- Required work:
Establish how many lines in the entries hold the string "that". The number by itself is the whole answer.
____ Data to use
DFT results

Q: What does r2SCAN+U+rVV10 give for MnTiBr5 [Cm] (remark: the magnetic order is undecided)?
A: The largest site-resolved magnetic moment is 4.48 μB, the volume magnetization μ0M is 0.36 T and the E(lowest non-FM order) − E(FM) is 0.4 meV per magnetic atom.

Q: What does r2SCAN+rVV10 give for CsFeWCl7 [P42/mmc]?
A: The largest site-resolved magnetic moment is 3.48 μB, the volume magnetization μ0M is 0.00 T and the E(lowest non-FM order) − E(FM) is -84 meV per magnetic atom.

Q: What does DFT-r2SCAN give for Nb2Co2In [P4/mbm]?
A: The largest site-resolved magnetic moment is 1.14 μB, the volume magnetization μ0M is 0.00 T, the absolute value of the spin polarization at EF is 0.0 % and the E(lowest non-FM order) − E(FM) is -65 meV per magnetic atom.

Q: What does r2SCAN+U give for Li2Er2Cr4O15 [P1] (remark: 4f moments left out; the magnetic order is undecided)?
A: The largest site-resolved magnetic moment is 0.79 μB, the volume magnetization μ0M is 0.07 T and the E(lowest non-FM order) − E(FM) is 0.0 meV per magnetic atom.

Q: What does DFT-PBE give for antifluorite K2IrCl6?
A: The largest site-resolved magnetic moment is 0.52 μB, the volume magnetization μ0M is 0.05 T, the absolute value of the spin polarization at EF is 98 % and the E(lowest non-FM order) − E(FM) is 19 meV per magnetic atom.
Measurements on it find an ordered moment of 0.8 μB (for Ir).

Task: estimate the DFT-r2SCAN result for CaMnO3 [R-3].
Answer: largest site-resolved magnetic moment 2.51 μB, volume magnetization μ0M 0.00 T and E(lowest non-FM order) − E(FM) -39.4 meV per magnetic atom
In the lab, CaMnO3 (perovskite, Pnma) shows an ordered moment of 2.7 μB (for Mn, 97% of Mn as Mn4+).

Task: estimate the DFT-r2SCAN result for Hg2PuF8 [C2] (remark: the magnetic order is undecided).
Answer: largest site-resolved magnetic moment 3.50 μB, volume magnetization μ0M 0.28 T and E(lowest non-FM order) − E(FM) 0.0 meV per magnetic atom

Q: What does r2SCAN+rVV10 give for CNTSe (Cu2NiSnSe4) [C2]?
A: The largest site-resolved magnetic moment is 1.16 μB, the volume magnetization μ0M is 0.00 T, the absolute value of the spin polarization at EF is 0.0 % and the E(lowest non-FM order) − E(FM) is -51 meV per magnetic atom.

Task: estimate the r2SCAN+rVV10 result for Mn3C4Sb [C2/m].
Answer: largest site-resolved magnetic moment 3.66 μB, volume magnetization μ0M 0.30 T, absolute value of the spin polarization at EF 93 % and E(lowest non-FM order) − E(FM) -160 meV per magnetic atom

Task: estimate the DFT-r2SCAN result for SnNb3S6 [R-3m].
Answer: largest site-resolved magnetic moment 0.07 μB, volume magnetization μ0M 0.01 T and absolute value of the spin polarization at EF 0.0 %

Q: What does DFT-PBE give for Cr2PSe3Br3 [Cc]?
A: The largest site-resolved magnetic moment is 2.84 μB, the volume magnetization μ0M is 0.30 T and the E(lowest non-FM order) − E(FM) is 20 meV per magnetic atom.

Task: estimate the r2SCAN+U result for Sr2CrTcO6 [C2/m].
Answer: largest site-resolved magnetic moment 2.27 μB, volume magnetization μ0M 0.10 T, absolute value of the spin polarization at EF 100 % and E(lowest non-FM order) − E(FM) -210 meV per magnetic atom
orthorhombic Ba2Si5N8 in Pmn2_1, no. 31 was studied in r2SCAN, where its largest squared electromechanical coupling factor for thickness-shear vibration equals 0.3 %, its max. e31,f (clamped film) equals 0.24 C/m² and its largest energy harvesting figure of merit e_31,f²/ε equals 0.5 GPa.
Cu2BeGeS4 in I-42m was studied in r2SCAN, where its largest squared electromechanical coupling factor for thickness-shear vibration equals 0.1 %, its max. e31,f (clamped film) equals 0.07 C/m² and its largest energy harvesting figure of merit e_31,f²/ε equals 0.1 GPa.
________
____ Data to use
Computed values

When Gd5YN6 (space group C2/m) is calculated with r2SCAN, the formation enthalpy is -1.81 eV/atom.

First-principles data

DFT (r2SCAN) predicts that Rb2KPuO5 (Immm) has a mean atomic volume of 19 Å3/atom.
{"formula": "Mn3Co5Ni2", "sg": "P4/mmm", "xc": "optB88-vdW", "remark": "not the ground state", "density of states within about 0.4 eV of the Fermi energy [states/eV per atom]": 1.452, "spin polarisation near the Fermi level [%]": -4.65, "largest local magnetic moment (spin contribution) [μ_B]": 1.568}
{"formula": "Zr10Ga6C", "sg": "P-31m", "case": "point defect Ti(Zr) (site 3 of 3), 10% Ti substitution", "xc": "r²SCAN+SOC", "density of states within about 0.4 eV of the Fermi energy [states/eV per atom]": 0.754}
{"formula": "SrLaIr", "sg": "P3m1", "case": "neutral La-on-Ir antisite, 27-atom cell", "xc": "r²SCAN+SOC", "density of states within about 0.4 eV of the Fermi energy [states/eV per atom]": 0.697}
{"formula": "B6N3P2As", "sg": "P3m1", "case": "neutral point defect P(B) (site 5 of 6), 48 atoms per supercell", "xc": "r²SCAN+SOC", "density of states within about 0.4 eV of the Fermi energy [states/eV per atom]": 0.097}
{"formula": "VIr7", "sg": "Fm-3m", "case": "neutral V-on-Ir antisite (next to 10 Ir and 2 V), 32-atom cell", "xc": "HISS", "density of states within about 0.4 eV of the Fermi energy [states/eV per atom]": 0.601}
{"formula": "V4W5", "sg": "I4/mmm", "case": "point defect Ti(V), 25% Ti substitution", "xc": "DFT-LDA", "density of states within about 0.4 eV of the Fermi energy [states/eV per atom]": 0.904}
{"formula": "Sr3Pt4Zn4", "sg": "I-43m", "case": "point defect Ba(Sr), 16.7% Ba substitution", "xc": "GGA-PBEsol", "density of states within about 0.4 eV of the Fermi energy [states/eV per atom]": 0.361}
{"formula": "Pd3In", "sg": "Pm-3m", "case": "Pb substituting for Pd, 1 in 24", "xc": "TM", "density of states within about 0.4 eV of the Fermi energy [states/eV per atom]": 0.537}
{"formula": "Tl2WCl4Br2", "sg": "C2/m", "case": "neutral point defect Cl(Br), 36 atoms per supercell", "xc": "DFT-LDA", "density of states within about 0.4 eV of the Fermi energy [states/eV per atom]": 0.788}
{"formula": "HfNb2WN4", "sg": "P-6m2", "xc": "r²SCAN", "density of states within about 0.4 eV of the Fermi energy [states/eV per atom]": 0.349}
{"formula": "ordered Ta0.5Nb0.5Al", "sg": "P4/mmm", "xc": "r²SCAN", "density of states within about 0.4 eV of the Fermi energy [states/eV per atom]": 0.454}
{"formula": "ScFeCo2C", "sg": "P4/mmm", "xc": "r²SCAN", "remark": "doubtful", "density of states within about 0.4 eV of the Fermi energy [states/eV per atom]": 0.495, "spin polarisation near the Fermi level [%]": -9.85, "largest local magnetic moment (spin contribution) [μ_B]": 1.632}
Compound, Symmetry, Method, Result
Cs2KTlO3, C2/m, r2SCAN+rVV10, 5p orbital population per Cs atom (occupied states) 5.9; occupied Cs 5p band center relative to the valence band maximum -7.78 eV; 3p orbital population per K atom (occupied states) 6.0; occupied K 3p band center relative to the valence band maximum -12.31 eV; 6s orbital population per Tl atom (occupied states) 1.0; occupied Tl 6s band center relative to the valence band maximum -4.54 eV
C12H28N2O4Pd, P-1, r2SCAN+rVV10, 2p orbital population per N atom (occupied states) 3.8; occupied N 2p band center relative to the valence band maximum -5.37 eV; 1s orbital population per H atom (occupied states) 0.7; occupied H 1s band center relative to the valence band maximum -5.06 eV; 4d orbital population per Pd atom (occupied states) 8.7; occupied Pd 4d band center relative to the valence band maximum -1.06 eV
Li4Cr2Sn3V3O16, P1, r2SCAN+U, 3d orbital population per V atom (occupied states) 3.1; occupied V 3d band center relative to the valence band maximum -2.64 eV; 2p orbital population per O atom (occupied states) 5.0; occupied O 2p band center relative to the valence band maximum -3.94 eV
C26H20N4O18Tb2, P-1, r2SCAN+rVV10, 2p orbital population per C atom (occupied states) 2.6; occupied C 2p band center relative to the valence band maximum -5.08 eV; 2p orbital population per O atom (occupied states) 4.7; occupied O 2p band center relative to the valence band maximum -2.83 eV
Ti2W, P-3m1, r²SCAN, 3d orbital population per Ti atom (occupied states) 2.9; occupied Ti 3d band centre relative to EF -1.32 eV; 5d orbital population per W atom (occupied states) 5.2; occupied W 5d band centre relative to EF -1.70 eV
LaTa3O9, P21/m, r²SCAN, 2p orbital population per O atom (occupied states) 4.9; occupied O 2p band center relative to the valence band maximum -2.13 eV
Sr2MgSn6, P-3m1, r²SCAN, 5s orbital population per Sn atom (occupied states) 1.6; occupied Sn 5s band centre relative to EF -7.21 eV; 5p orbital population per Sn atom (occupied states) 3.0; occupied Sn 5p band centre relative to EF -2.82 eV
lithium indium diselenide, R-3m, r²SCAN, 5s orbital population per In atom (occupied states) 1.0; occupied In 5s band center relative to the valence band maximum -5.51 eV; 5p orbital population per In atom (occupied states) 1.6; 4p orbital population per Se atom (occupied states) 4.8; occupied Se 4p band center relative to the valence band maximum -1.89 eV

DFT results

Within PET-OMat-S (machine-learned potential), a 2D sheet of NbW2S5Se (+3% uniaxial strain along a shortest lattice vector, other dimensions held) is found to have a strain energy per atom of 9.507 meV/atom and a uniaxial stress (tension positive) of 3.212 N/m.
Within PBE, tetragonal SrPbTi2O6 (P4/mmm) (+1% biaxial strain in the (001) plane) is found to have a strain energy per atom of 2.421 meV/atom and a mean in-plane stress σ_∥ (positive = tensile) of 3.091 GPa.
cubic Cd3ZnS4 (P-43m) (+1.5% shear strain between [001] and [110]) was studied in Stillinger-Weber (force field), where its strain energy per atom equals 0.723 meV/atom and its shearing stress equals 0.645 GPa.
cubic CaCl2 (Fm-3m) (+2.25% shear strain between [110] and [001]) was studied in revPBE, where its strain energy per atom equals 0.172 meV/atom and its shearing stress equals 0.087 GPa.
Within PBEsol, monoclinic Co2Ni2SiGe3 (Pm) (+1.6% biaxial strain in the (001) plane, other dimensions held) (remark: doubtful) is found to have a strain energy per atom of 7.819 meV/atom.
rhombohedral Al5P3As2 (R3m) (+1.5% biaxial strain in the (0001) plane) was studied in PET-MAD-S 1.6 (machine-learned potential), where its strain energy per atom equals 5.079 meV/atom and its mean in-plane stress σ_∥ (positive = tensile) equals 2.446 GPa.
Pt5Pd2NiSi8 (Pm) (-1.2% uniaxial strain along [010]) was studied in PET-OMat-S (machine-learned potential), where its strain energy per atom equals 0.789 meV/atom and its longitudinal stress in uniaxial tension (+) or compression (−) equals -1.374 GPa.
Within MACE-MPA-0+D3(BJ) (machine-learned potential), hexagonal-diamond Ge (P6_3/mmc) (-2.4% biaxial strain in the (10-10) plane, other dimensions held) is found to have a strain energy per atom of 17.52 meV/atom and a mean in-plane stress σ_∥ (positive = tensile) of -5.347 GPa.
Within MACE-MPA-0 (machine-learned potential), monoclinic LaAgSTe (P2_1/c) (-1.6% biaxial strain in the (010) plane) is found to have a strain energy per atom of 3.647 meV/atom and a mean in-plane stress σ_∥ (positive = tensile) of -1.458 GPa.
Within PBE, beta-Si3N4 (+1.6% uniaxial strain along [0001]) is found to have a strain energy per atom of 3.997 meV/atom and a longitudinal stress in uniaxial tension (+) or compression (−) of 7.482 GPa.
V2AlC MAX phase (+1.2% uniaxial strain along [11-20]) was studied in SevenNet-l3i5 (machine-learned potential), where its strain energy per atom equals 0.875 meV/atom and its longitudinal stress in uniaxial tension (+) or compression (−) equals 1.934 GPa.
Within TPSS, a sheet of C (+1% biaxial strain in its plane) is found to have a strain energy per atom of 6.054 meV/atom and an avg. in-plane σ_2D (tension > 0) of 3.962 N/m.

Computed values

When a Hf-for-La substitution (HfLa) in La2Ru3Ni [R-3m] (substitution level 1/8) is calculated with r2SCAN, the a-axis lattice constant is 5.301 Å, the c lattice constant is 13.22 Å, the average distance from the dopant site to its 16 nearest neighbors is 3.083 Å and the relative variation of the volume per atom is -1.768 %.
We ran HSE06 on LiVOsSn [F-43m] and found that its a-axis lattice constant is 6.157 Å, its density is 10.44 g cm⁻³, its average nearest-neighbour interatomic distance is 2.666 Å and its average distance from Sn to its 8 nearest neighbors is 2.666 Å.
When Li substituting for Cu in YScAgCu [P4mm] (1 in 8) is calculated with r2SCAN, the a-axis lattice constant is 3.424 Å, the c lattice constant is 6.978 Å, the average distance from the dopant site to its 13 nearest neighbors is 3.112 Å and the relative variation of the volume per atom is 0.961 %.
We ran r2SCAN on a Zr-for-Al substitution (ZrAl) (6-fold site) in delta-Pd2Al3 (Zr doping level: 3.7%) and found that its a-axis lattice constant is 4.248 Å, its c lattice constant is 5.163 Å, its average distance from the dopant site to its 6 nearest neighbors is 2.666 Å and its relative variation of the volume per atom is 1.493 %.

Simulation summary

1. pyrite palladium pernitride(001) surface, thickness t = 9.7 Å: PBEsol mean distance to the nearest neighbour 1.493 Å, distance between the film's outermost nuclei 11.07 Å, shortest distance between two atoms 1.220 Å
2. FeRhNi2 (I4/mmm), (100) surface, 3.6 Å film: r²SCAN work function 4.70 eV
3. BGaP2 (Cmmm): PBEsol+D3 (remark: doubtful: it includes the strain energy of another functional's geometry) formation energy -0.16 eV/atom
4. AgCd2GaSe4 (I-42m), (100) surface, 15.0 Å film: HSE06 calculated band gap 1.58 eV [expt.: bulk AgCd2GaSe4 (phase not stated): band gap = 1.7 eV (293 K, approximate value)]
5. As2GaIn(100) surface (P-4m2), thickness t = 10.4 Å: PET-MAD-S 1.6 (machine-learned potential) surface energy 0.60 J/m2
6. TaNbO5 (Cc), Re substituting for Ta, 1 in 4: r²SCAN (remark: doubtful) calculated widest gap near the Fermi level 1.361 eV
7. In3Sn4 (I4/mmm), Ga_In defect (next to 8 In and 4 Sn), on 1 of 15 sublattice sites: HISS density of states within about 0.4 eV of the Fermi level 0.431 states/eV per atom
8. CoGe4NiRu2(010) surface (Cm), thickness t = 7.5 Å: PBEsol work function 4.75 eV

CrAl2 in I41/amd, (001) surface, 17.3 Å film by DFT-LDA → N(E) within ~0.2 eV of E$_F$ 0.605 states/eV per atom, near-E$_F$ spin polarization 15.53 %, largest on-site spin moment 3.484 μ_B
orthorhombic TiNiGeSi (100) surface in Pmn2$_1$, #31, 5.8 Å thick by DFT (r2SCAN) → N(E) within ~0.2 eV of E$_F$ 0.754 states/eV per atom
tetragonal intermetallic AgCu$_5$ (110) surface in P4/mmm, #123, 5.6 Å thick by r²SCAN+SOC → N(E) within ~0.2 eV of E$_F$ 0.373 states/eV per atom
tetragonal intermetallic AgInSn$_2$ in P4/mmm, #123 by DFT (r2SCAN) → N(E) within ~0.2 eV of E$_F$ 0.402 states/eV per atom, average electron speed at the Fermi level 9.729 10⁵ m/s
________
- Task answer:
3